Choosing the actual delegates to a Jewish People’s Council strikes me as a very tough issue. Sharansky and Troy write that “the Council might at first consist of members of the Knesset along with the existing representatives of major Jewish organizations from around the world.” This sounds logical—but the juxtaposition here is problematic. Members of the Knesset are politicians chosen in democratic elections. “[R]epresentatives of major Jewish organizations” are something else entirely. That gap alone will likely cause deep divisions. Moreover, having only Knesset members means that some of Israel’s leading citizens—a university president, a former ambassador to the United States or another diaspora country, a famous rabbi, a great scientist—would be absent.
But I admit that relying on politicians does help the Israelis escape one trap: in the diaspora, the major Jewish organizations often represent no one but their own major donors. The last thing this new body would need is a whole group composed of billionaires claiming to speak for Jews everywhere.

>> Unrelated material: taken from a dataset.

BaSn2Te3 (C2/c)

This crystal was derived from BaSn2O3 (C2/c) by replacing O by Te.

Method
The geometry is from r2SCAN (our DFT code, 500 eV cutoff) under symmetry constraints. Single-point runs followed with the hybrid HSE06 (our DFT code).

Indeed, the problem of adequate representation is an issue not just for tomorrow but for today. Who speaks for American Jews now? The heads of the major denominations? The lay leaders or professional staff of the major communal organizations like the American Jewish Committee, Hadassah, or the various Federations of Jewish Philanthropies? The major philanthropists who account for a growing share of “Jewish” charitable giving? Jews holding high government office? Jews who are the most dedicated to Israel, or the statistically larger group that has been to Israel once if at all?
Of course, Sharansky and Troy appear to know all this, which is why they want elections as soon as possible and see an inherent benefit in this exercise. “[T]he entire electoral process,” they write, “if properly handled, could produce a salutary effect of its own, being the kind of exercise that could help manage, and mitigate, some of our ongoing conflicts.” Maybe so; we won’t know unless we try.
For its analysis of relations between Israeli and Americans Jews alone, the essay by Natan Sharansky and Gil Troy would be of great value. Their willingness to offer a concrete proposal adds even more weight by giving all interested parties something to debate—and through that debate to illuminate the conflicts, choices, interests, and values of each national Jewish community and indeed of each interest group, communal or religious organization, synagogue, local community, and every individual Jew.
It remains to be seen whether Jews in America and Israel are best viewed as one united people, as quarreling spouses, or as cellmates doomed to a troublesome but unending intimacy. Sharansky and Troy’s thoughtful essay will help all concerned to think through how the better vision—of one united people—might yet be realized.